An interview question - Split text into sub-strings according to rules

Question

Split text into sub-strings according to below rules:

• a) The length of each sub-string should less than or equal to M
• b) The length of sub-string should less than or equal to N (N < M) if the sub-string contains any numeric char
• c) The total number of sub-strings should be as small as possible

I have no clue how to solve this question, I guess it is related to "dynamic programming". Can anybody help me implement it using C# or Java? Thanks a lot.

Answer 1

The result of your computation will be a partitioning of the given text into short sub-strings containing numerics and long substrings not containing numerics. (This much you knew already).

You will essentially be partitioning off short subs around the numerics and then breaking everything else down into long subs as often as needed to fulfill the length criteria.

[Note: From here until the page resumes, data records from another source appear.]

At the anisotropic Eliashberg theory in PBEsol level, Ti3GeC2 (space group P63/mmc) shows an anisotropic Eliashberg Tc of 0.0 K.

At the r2SCAN level, Li2SrAl4 (space group R-3m) shows a r2SCAN square-wire resistivity ρ (w = 8 nm, T = 300 K) of 48.4 μΩ cm.

At the isotropic Eliashberg theory in PBEsol level, CaLaIn2 (space group I4/mmm) shows an isotropic Eliashberg Tc of 0.0 K.

At the PBE level, ScPt4Ag4 (space group I4/mmm) shows a net magnetic moment μ of 0.00 μB per atom.

According to r2SCAN, NaPd2Sb (space group Fm-3m) has a theoretical electronic band gap of 0.00 eV.

According to r²SCAN+rVV10, Bi2O2(C4O4) (space group P-1) has a net magnetic moment μ of 0.00 μB per atom.

At the r2SCAN level, RbKTe (space group P4/nmm) shows a clamped-ion permittivity ε∞ computed with the r2SCAN functional of 3.57.

According to r²SCAN+rVV10, NbS2F2 (space group P-1) (temperature: 300) has a vdW-corrected r2SCAN phonon thermal conductivity κph in the direction of best heat conduction at 300 K of 23.6 W/mK, an isotope-pure κph at T = 300 K, averaged over directions (BTE, r2SCAN) of 13.66 W/mK, a Γ_4ph/Γ_total of heat-carrying phonons at 300 K (r2SCAN, BTE) of 6 % and a phonon mean-free-path at a normalised accumulated thermal conductivity of 0.5 at 300 K (Peierls–Boltzmann equation, r²SCAN) of 78.6 nm.

According to rev-vdW-DF2, IrI3F2 (space group C2/m) has a volume per atom of 24.7 Å^3/atom.

According to an independent-particle absorption spectrum (r²SCAN, shifted to HSE06's gap), HgTe2O5 (space group Pbcn) has an optical anisotropy Δn (589 nm) of 0.025, a refractive index at a wavelength of 589 nm of 2.15 and a theoretical energy of the absorption threshold above the fundamental gap of 0.48 eV.

According to r²SCAN, of the electrons alone, at long wavelengths, RbLiPb2Te3 (space group P-6m2) has an optical birefringence of 0.557 and a refr. index of 2.916.

According to time-dependent LDA, Li3AlCl6 (space group R3) has a TDDFT principal electron energy-loss peak position of 18.7 eV.

At the r2SCAN level, ThHfSn (space group P4/nmm) shows a formation energy per atom of -0.47 eV/atom.

At the r2SCAN level, Nd2ThC3 (space group P-3m1) shows a density ρ of 8.11 g/cm³, a decomposition energy ΔEd (compound minus competing phases) of 293 meV/atom and a D(EF) of 0.80 per eV per atom.

According to PBEsol, lithium aluminum hexafluoride (space group C2) (remark: without LO-TO splitting) has a highest Γ-point phonon frequency of 613 cm⁻¹.

At the a learned potential, quasi-harmonic to first order, on a structure that the potential relaxed and DFT didn't level, PrPdCdZn3 (space group P-6m2) shows an average linear thermal expansion coefficient at 300 K (machine-learning potential) of 16.5 10⁻⁶/K, an average Grüneisen parameter at 300 K from a machine-learning potential of 2.05, a constant-volume temperature derivative of pressure at 300 K from a machine-learned force field of 4.40 MPa/K, a linear thermal expansion coefficient along the a axis at 300 K from a machine-learning potential of 19.5 10⁻⁶/K, a b-axis CTE at 300 K (ML potential) of 19.5 10⁻⁶/K and a thermal expansion coefficient along the c axis at 300 K from a machine-learned potential of 10.5 10⁻⁶/K.

At the r²SCAN, for the best-conducting or the mean polarisation level, LiWO3 (space group R3c) shows an energy ħω_pl of the lowest plasma resonance (highest-conductivity or mean polarisation) of 2.55 eV.

At the r2SCAN level, LaIn3O6 (space group R-3) shows a formation energy per atom of -2.25 eV/atom.

According to derived from perturbation theory for the dielectric response (r²SCAN), LiHg2InTe4 (space group I-42m) has a largest principal refractive index of 3.02 and a ⟨Z*⟩(In) of 2.77 e.

At the r²SCAN+rVV10 level, TlSr2BiS4 (space group P2/c) shows a density ρ of 5.51 g/cm³ and an atomization energy per atom of 4.12 eV/atom.

According to r²SCAN+rVV10, AgLuS2 (space group R-3m) has a volume per atom of 20.3 Å^3/atom.

According to r²SCAN+rVV10, Sr4IrPt3 (space group P-3m1) has a net magnetic moment μ of 0.00 μB per atom.

At the r²SCAN, of the electrons alone, at long wavelengths level, RbTaB2O6 (space group Cm) shows a refr. index of 1.756 and an optical birefringence of 0.058.

According to r²SCAN+rVV10, α-sodium aluminum dioxide has a net magnetic moment μ of 0.00 μB per atom.

According to HSE06, Cs2S2O5 (space group C2/c) has a theoretical direct band gap of 5.99 eV.

At the HSE06 level, CsRbPtC2 (space group P-3m1) shows a theoretical direct band gap of 1.87 eV.

According to r²SCAN, from the Fermi surface, ZrFeP (space group Pnma) has a directionally averaged Drude plasma energy of 1.97 eV.

According to r2SCAN, Li4(BH4)Cl3 (space group P63cm) has a volume per atom of 14.3 Å^3/atom.

According to r²SCAN+rVV10, ScI2Cl (space group Immm) has a net magnetic moment μ of 0.00 μB per atom.

At the HSE06 level, SrZnSbF (space group P4/nmm) shows a theoretical direct band gap of 0.56 eV, a density ρ of 5.52 g/cm³ and a decomposition energy ΔEd (compound minus competing phases) of 3 meV/atom.

According to HSE06, Na3RhF6 (space group Fm-3m) has a theoretical electronic band gap of 4.64 eV.

At the r2SCAN level, Th7Ru3 (space group P63mc) shows a volume per atom of 27.1 Å^3/atom.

Your freedom, i.e. what you can manipulate to improve your result, is to select which characters to include with a numeric. If N = 3, then for every numeric you get the choice of XXN, XNX or NXX. If M is 5 and you have 6 characters before your first numeric, you'll want to include at least one of those characters in your short sub so you won't end up with two "long" strings to the left of your "short" one when you could have just one instead.

As a first approximation, I'd go with extending your "short" strings leftwise far enough to avoid redundant "long" strings. This is a typical "greedy" approach, and greedy approaches often yield optimal or almost-optimal results. To do even better than that would not be easy, and I'm not going to try to figure out how to go about that.

Answer 2

Idea

A greedy approach is the way to go:

• If the current text is empty, you're done.
• Take the first N characters. If any of them is a digit then this is a new substring. Chop it off and go to beginning.
• Otherwise, extend the digitless segment to at most M characters. This is a new substring. Chop it off and go to beginning.

Proof

Here's a reductio-ad-absurdum proof that the above yields an optimal solution. Assume there is a better split than the greedy split. Let's skip to the point where the two splits start to differ and remove everything before this point.

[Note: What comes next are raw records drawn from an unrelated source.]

Computed values

- (010) RhNiCu$_2$ surface (#12), 3.8 Å thin film: PBEsol+DMFT maximum long-time d-shell magnetic moment in the paramagnetic phase 0.599 Bohr magnetons, largest unscreened (instantaneous) d-shell local moment 1.204 Bohr magnetons, mass enhancement m*/m 1.896
- Zr$_2$TiAl$_3$ (#194): PBEsol+DMFT maximum long-time d-shell magnetic moment in the paramagnetic phase 0.338 Bohr magnetons, largest unscreened (instantaneous) d-shell local moment 1.670 Bohr magnetons, mass enhancement m*/m 1.124
- Cr2FeRhN (P4/mmm), neutral Fe vacancy, 30-atom cell: PBEsol+DMFT maximum long-time d-shell magnetic moment in the paramagnetic phase 1.044 Bohr magnetons, largest unscreened (instantaneous) d-shell local moment 2.249 Bohr magnetons
- Fe$_3$Co$_4$NiB$_4$ (#35), Zn-for-Fe substitution (Zn$_{Fe}$) (next to 4 B, 8 Co, 1 Fe and 2 Ni), on 1 of 9 sublattice sites: PBEsol+DMFT maximum long-time d-shell magnetic moment in the paramagnetic phase 1.296 Bohr magnetons, largest unscreened (instantaneous) d-shell local moment 2.096 Bohr magnetons
- MnRu$_4$Ge$_3$ (#139), Al-for-Ge substitution (Al$_{Ge}$) (14-fold site), on 1 of 12 sublattice sites: PBEsol+DMFT maximum long-time d-shell magnetic moment in the paramagnetic phase 3.337 Bohr magnetons, largest unscreened (instantaneous) d-shell local moment 3.552 Bohr magnetons
- Y$_3$Mn$_3$S$_8$ (#166), neutral Mn vacancy (V$_{Mn}$) (4-fold site), periodic cell with 28 atoms: PBEsol+DMFT (remark: not the ground state) maximum long-time d-shell magnetic moment in the paramagnetic phase 4.459 Bohr magnetons, largest unscreened (instantaneous) d-shell local moment 4.509 Bohr magnetons
- (010) TiCoNi$_2$Al$_2$ surface (#65), 6.2 Å thin film: PBEsol+DMFT maximum long-time d-shell magnetic moment in the paramagnetic phase 0.165 Bohr magnetons, largest unscreened (instantaneous) d-shell local moment 1.600 Bohr magnetons, mass enhancement m*/m 1.260
- B2 MnPd (#221): PBEsol+DMFT maximum long-time d-shell magnetic moment in the paramagnetic phase 3.972 Bohr magnetons, largest unscreened (instantaneous) d-shell local moment 4.049 Bohr magnetons
- CrZn$_4$Ir$_4$ (#8): PBEsol+DMFT maximum long-time d-shell magnetic moment in the paramagnetic phase 1.976 Bohr magnetons, largest unscreened (instantaneous) d-shell local moment 2.740 Bohr magnetons, mass enhancement m*/m 2.281
- SrPdF$_6$ (#166), S-for-F substitution (S$_{F}$), on 1 of 24 sublattice sites: PBEsol+DMFT maximum long-time d-shell magnetic moment in the paramagnetic phase 0.789 Bohr magnetons, largest unscreened (instantaneous) d-shell local moment 1.221 Bohr magnetons
- (100) GdFeO3-type BiMnO$_3$ surface, 5.6 Å thin film: PBEsol+DMFT maximum long-time d-shell magnetic moment in the paramagnetic phase 3.891 Bohr magnetons, largest unscreened (instantaneous) d-shell local moment 3.975 Bohr magnetons
- TiMn$_2$ (#227), neutral Ti vacancy (V$_{Ti}$), periodic cell with 24 atoms: PBEsol+DMFT maximum long-time d-shell magnetic moment in the paramagnetic phase 0.857 Bohr magnetons, largest unscreened (instantaneous) d-shell local moment 2.228 Bohr magnetons
- YFe$_2$Ga$_2$C (#123), neutral C vacancy (V$_{C}$), periodic cell with 24 atoms: PBEsol+DMFT maximum long-time d-shell magnetic moment in the paramagnetic phase 0.797 Bohr magnetons, largest unscreened (instantaneous) d-shell local moment 1.928 Bohr magnetons
- CrPt$_5$ (#65): PBEsol+DMFT maximum long-time d-shell magnetic moment in the paramagnetic phase 3.372 Bohr magnetons, largest unscreened (instantaneous) d-shell local moment 3.647 Bohr magnetons
- Mg$_2$ZrNi$_9$ (#166), Ta-for-Zr substitution (Ta$_{Zr}$), on 1 of 4 sublattice sites: PBEsol+DMFT maximum long-time d-shell magnetic moment in the paramagnetic phase 0.145 Bohr magnetons, largest unscreened (instantaneous) d-shell local moment 1.015 Bohr magnetons
- (100) Zr$_5$MnSb$_2$ surface (#140), 11.0 Å thin film: PBEsol+DMFT maximum long-time d-shell magnetic moment in the paramagnetic phase 0.551 Bohr magnetons, largest unscreened (instantaneous) d-shell local moment 2.048 Bohr magnetons, mass enhancement m*/m 1.191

Case 1) A digit among the first N characters.

Assume that there is an input for which chopping off the first N characters cannot yield an optimal solution.

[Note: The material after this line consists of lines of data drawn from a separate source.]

Computed values

Within Stillinger-Weber (force field), ordered Hg₀.₂₅Zn₀.₇₅Te₀.₅Se₀.₅ (Cm) is found to have a bulk modulus of 66 GPa.
perovskite CaSnO₃ (001) (5.6 Å film) was studied in LDA, where its electron affinity equals 3.62 eV.
Within LDA, InGaO₃ (R32) is found to have an electron effective mass of 0.16 electron masses.
Within SevenNet-0 (machine-learned potential), CeNi2GaAs (Fmm2) is found to have a volume of 16.8 Å³ per atom.
C14 ScOs₂ was studied in r2SCAN, where its lattice constant a equals 5.163 Å, its lattice constant c equals 8.583 Å, its density equals 14.26 g/cm³, its mean distance to the nearest neighbour equals 2.692 Å and its shortest distance between two atoms equals 2.487 Å. In the lab, it shows a = 5.179, c = 8.484 Å (hexagonal Laves C14, MgZn2-type, 300 K, powder XRD).
ordered W₀.₇₅Mo₀.₂₅O₃ (Cm) was studied in r2SCAN, where its formation energy equals -2.26 eV per atom.
TaW₂Mo₂ (Fmm2) was studied in EAM (force field), where its bulk modulus equals 267 GPa.
Within PBEsol, a 2D form of NbMoWS₆ (P1) (2 layers) is found to have a work function of 6.09 eV.
ordered ZnS₀.₈Se₀.₂ (010) (Cm) (7.7 Å film) was studied in Stillinger-Weber (force field), where its surface energy equals 1.12 J/m².
ordered HgS₀.₅Se₀.₅ (112̄0) (P3m1) (6.4 Å film) was studied in PET-OMAD-S (machine-learned potential), where its surface energy equals 0.18 J/m².
A neutral Sb vacancy defect in InAlNSb (R3m) (28-atom cell, from the pure elements) was studied in LDA (remark: doubtful: it includes the strain energy of another functional's geometry), where its formation energy equals 1.18 eV.
Within PBE+D3(BJ), a neutral W-on-Mo antisite (site 2 of 2) in WMoS3Te (P3m1) (48-atom cell) is found to have a computed gap between filled and empty levels of 0.000 eV.
Within PBE, ordered Ga₀.₈Al₀.₂P (100) (Imm2) (3.9 Å film) is found to have a mean distance to the nearest neighbour of 2.304 Å, a distance between the film's outermost nuclei of 2.350 Å and a shortest distance between two atoms of 2.303 Å.
Within LDA, a neutral Mo interstitial in TaMo₂ReS₈ (Pmm2) (24-atom cell) is found to have a largest spin moment on one atom of 0.000 μB.
Within LDA, In₃PAs₂ (100) (C2) (12.6 Å film) is found to have a mean distance to the nearest neighbour of 2.543 Å, a distance between the film's outermost nuclei of 11.19 Å and a shortest distance between two atoms of 2.493 Å.
Within LDA, a sheet of Pt3Se4S2 (R3) (1 layer) (remark: doubtful) is found to have an electron affinity of 4.39 eV.
Within WC, MgCd₂Te₃ (112̄0) (P3m1) (9.3 Å film) is found to have an electron affinity of 3.87 eV.
Within MACE-MPA-0+D3(BJ) (machine-learned potential), a neutral S-on-Se antisite defect in Cd₃S₂Se (P3m1) (24-atom cell, from the pure elements) is found to have a formation energy of -0.27 eV.
BaCdSbF (P4/nmm) was studied in PBEsol, where its volume equals 24.9 Å³ per atom. In the lab, BaCdSbF (P4/nmm) shows a volume of 25.53 Å³/atom (200 K, diffraction).
A neutral Sn vacancy defect (site 2 of 4) in Sn₂SiGe₃ (P3m1) (36-atom cell) was studied in PBEsol, where its computed gap between filled and empty levels equals 0.000 eV.
Within PBE+D3(BJ), the (0001) surface of α-quartz SiO2 (P3221) (5.5 Å film) is found to have a surface energy of 2.40 J/m². Experiment gives SiO2 (quartz, P3121) a mean surface energy of 0.78 J/m² (powder).
Within PET-OMAD-S (machine-learned potential), In4AlP5 (I-4) is found to have a formation energy of -0.27 eV per atom.
Within optB88-vdW, cubic Mg₂Sn (111) (7.8 Å film) is found to have a surface energy of 0.59 J/m².
A neutral Se vacancy (next to 3 W) in WSnS2Se2 (P3m1) (24-atom cell) was studied in rev-vdW-DF2, where its mean outward shift of the defect site's first shell of neighbours equals -0.021 Å and its largest shift of a host atom equals 0.316 Å.
Within PBE, substitutional Br on the Te site in rocksalt InTe (1 in 16) is found to have a density of states within about 0.4 eV of the Fermi level of 0.481 states/eV per atom.
A neutral Bi-on-Pd antisite defect in HfPdBi (I4mm) (27-atom cell) was studied in PBE, where its density of states within about 0.4 eV of the Fermi level equals 0.585 states/eV per atom.
Substitutional N on the O site (next to 2 Sc) in ScPb₂NbO₆ (Amm2) (8.33% N) was studied in PBEsol, where its net spin moment of the cell equals 0.943 μB and its largest spin moment on one atom equals 0.417 μB.
CuPt-ordered In₀.₅Ga₀.₅As (112̄0) (R3m) (10.4 Å film) was studied in HSE03, where its ionization energy equals 5.16 eV.
ordered In₀.₂Al₀.₂Ga₀.₆Sb (Pm) was studied in PET-OMat-S (machine-learned potential), where its formation energy equals -0.12 eV per atom.
Within rev-vdW-DF2, a 2D form of SnPtSe₄ (P2/m) (2 layers) is found to have an ionization energy of 5.59 eV.
Within SevenNet-l3i5 (machine-learned potential), the (100) surface of neighborite (NaMgF₃) (5.5 Å film) is found to have a surface energy of 0.55 J/m².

Greedy split:   |--N--|...
A better split: |---|--...
                      ^
                      +---- this segment can be shortened from the left side

However, the second segment of the putative better solution can be always shortened from the left side, and the first one extended to N characters, without altering the number of segments. Therefore, a contradiction: this split is not better than the greedy split.

Case 2) No digit among the first K (N < K <= M) characters.

Assume that there is an input for which chopping off the first K characters cannot yield an optimal solution.

Greedy split:   |--K--|...
A better split: |---|--...
                      ^
                      +---- this segment can be shortened from the left side

Again, the the "better" split can be transformed, without altering the number of segments, to the greedy split, which contradicts the initial assumption that there is a better split than the greedy split.

Therefore, the greedy split is optimal. Q.E.D.

Implementation (Python)

import sys

m, n, text = int(sys.argv[1]), int(sys.argv[2]), sys.argv[3]
textLen, isDigit = len(text), [c in '0123456789' for c in text]

chunks, i, j = [], 0, 0
while j < textLen:
   i, j = j, min(textLen, j + n) 
   if not any(isDigit[i:j]):
      while j < textLen and j - i < m and not isDigit[j]:
         j += 1
   chunks += [text[i:j]]
print chunks

Implementation (Java)

public class SO {
   public List<String> go(int m, int n, String text) {
      if (text == null)
         return Collections.emptyList();
      List<String> chunks = new ArrayList<String>();

      int i = 0;
      int j = 0;
      while (j < text.length()) {
         i = j;         
         j = Math.min(text.length(), j + n);
         boolean ok = true;
         for (int k = i; k < j; k++) 
            if (Character.isDigit(text.charAt(k))) {
               ok = false;              
               break;                   
            }                   
         if (ok)        
            while (j < text.length() && j - i < m && !Character.isDigit(text.charAt(j)))
               j++;                     
         chunks.add(text.substring(i, j));
      }         
      return chunks;
   }    

   @Test
   public void testIt() {
      Assert.assertEquals(
         Arrays.asList("asdas", "d332", "4asd", "fsdxf", "23"),
         go(5, 4, "asdasd3324asdfsdxf23"));
   }    
}

Answer 3

Bolo has provided a greedy algorithm in his answer and asked for a counter-example. Well, there's no counter-example because that's perfectly correct approach. Here's the proof. Although it's a bit wordy, it often happens that proof is longer than algorithm itself :)

Let's imagine we have input of length L and constructed an answer A with our algorithm. Now, suppose there's a better answer B. I.e., B has less segments than A does.

Let's say, first segment in A has length la and in B - lb. la >= lb because we've choosen first segment in A to have maximum possible length. And if lb < la, we can increase length of first segment in B without increasing overall number of segments in B. It would give us some other optimal solution B', having same first segment as A.

Now, remove that first segment from A and B' and repeat operation for length L' < L. Do it until there's no segments left. It means, answer A is equal to some optimal solution.